Pomp and Circumstance

Regular readers will be aware of the Blether Region's view that the case for an Irish language Act has been considerably strengthened by recent arbitrary reductions in the budget available for the variety's promotion. Unless minimum standards are enshrined in law, the argument goes, the question of how best to safeguard and diffuse the language will for ever remain a political football.

A similar argument might be made regarding contentious parades. Over the past 12 years, the Parades Commission has been remarkably successful in removing the issue, and its associated violence, from the public sphere.

The body's achievements in that regard have been anathema to the Orange Order, an organisation that appears to require a certain level of anticipated strife to justify its own existence, just as its "historians" project their Manichaean world view as far back into the past as possible — and not just the British-Israelite ones. In the bad old days, whether a parade could go ahead was decided by the Chief Constable of the RUC on public order grounds rather than by whether residents of a neighbourhood felt comfortable with their noisy visitors. This was an outrageously supine attitude on the part of the civil power. We should all be thankful that property rights or a woman's right to decide if she wants to have sex are not decided the same way.

A recent report in the Times shows just how arbitrary the UK's constitutional set-up is. In the context of whether Scottish MPs should be allowed to vote on laws affecting only England, David Mundell, the shadow Scottish Secretary, detailed the Tories' latest plans and "revealed that the changes would take effect 'in the first few weeks' of a Conservative government because they did not require legislation."

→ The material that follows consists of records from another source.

{"formula": "GaAs0.1875Sb0.8125/Zn0.25Cd0.3125Mg0.4375S0.75Se0.25, coherently strained to (001)-oriented GaSb", "xc": "ML-HSE06+SOC", "remark": "this method failed a lab check", "valence band offset of GaAs0.1875Sb0.8125 with respect to Zn0.25Cd0.3125Mg0.4375S0.75Se0.25 [eV]": 1.89}
{"formula": "In0.0625Al0.75Ga0.1875Sb/AlAs0.4375Sb0.5625 on InP(001)", "xc": "ML-HSE06+SOC", "remark": "this method failed a lab check", "valence band offset of In0.0625Al0.75Ga0.1875Sb with respect to AlAs0.4375Sb0.5625 [eV]": 0.58}
{"formula": "InAs0.875P0.125/In0.0625Al0.9375As on InP(001)", "xc": "ML-HSE06+SOC", "remark": "this method failed a lab check", "valence band offset of InAs0.875P0.125 with respect to In0.0625Al0.9375As [eV]": 0.43}
{"formula": "Al0.5625Ga0.4375As/Al0.8125Ga0.1875As0.3125P0.6875, coherently strained to (110)-oriented GaAs", "xc": "ML-HSE06+SOC", "remark": "this method failed a lab check", "valence band offset of Al0.5625Ga0.4375As with respect to Al0.8125Ga0.1875As0.3125P0.6875 [eV]": 0.37}
{"formula": "InAs0.9375P0.0625/Zn0.5Cd0.5Se on AlAs0.25Sb0.75(001)", "xc": "ML-HSE06+SOC", "remark": "this method failed a lab check", "valence band offset of InAs0.9375P0.0625 with respect to Zn0.5Cd0.5Se [eV]": 0.72}
{"formula": "AlAs0.25P0.75/Si0.625Ge0.375, coherently strained to (110)-oriented Ge", "xc": "ML-HSE06+SOC", "remark": "this method failed a lab check", "valence band offset of AlAs0.25P0.75 with respect to Si0.625Ge0.375 [eV]": -1.00}
{"formula": "In0.4375Al0.5625As/AlAs0.4375Sb0.5625 on InP(001)", "xc": "ML-HSE06+SOC", "remark": "this method failed a lab check", "valence band offset of In0.4375Al0.5625As with respect to AlAs0.4375Sb0.5625 [eV]": -0.36}
{"formula": "In0.6875Ga0.3125As/CdSe0.75Te0.25, coherently strained to (110)-oriented GaSb", "xc": "ML-HSE06+SOC", "remark": "this method failed a lab check", "valence band offset of In0.6875Ga0.3125As with respect to CdSe0.75Te0.25 [eV]": 0.52}
{"formula": "AlP0.375Sb0.625/CdS0.625Se0.375, coherently strained to (110)-oriented InP", "xc": "ML-HSE06+SOC", "remark": "this method failed a lab check", "valence band offset of AlP0.375Sb0.625 with respect to CdS0.625Se0.375 [eV]": 1.27}
{"formula": "GaAs0.25P0.75/AlP on AlAs(001)", "xc": "ML-HSE06+SOC", "remark": "this method failed a lab check", "valence band offset of GaAs0.25P0.75 with respect to AlP [eV]": 0.70}
{"formula": "Hg0.6875Cd0.3125Te/In0.5625Al0.4375Sb, coherently strained to (001)-oriented InSb", "xc": "ML-HSE06+SOC", "remark": "this method failed a lab check", "valence band offset of Hg0.6875Cd0.3125Te with respect to In0.5625Al0.4375Sb [eV]": -0.14}
{"formula": "GaAs0.25P0.75/GaAs0.0625P0.9375 on GaAs(001)", "xc": "ML-HSE06+SOC", "remark": "this method failed a lab check", "valence band offset of GaAs0.25P0.75 with respect to GaAs0.0625P0.9375 [eV]": 0.05}
{"formula": "Al0.4375Ga0.5625As0.9375Sb0.0625/InP, coherently strained to (001)-oriented AlAs0.375Sb0.625", "xc": "ML-HSE06+SOC", "remark": "this method failed a lab check", "valence band offset of Al0.4375Ga0.5625As0.9375Sb0.0625 with respect to InP [eV]": 0.44}
{"formula": "Cd0.3125Mg0.6875S/In0.375Al0.3125Ga0.3125P, coherently strained to (001)-oriented GaAs", "xc": "ML-HSE06+SOC", "remark": "this method failed a lab check", "valence band offset of Cd0.3125Mg0.6875S with respect to In0.375Al0.3125Ga0.3125P [eV]": -1.53}
{"formula": "Al0.5Ga0.5N/In0.0625Al0.4375Ga0.5N on GaN(0001)", "xc": "ML-HSE06+SOC", "remark": "this method failed a lab check", "valence band offset of Al0.5Ga0.5N with respect to In0.0625Al0.4375Ga0.5N [eV]": -0.09}
{"formula": "AlAs0.5625P0.4375/GaAs0.9375P0.0625, coherently strained to (110)-oriented GaAs", "xc": "ML-HSE06+SOC", "remark": "this method failed a lab check", "valence band offset of AlAs0.5625P0.4375 with respect to GaAs0.9375P0.0625 [eV]": -0.71}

While the Blether Region is, if anything, desirous of even less Scottish influence on English politics, and vice-versa, there can be only one possible interpretation of the ease with which such a major change might be implemented. It seems that the voting rights of Scottish MPs were never fixed in writing — or at least, never in a document with the force of law. The message regarding Irish is simple: only legislation can guarantee a stable future.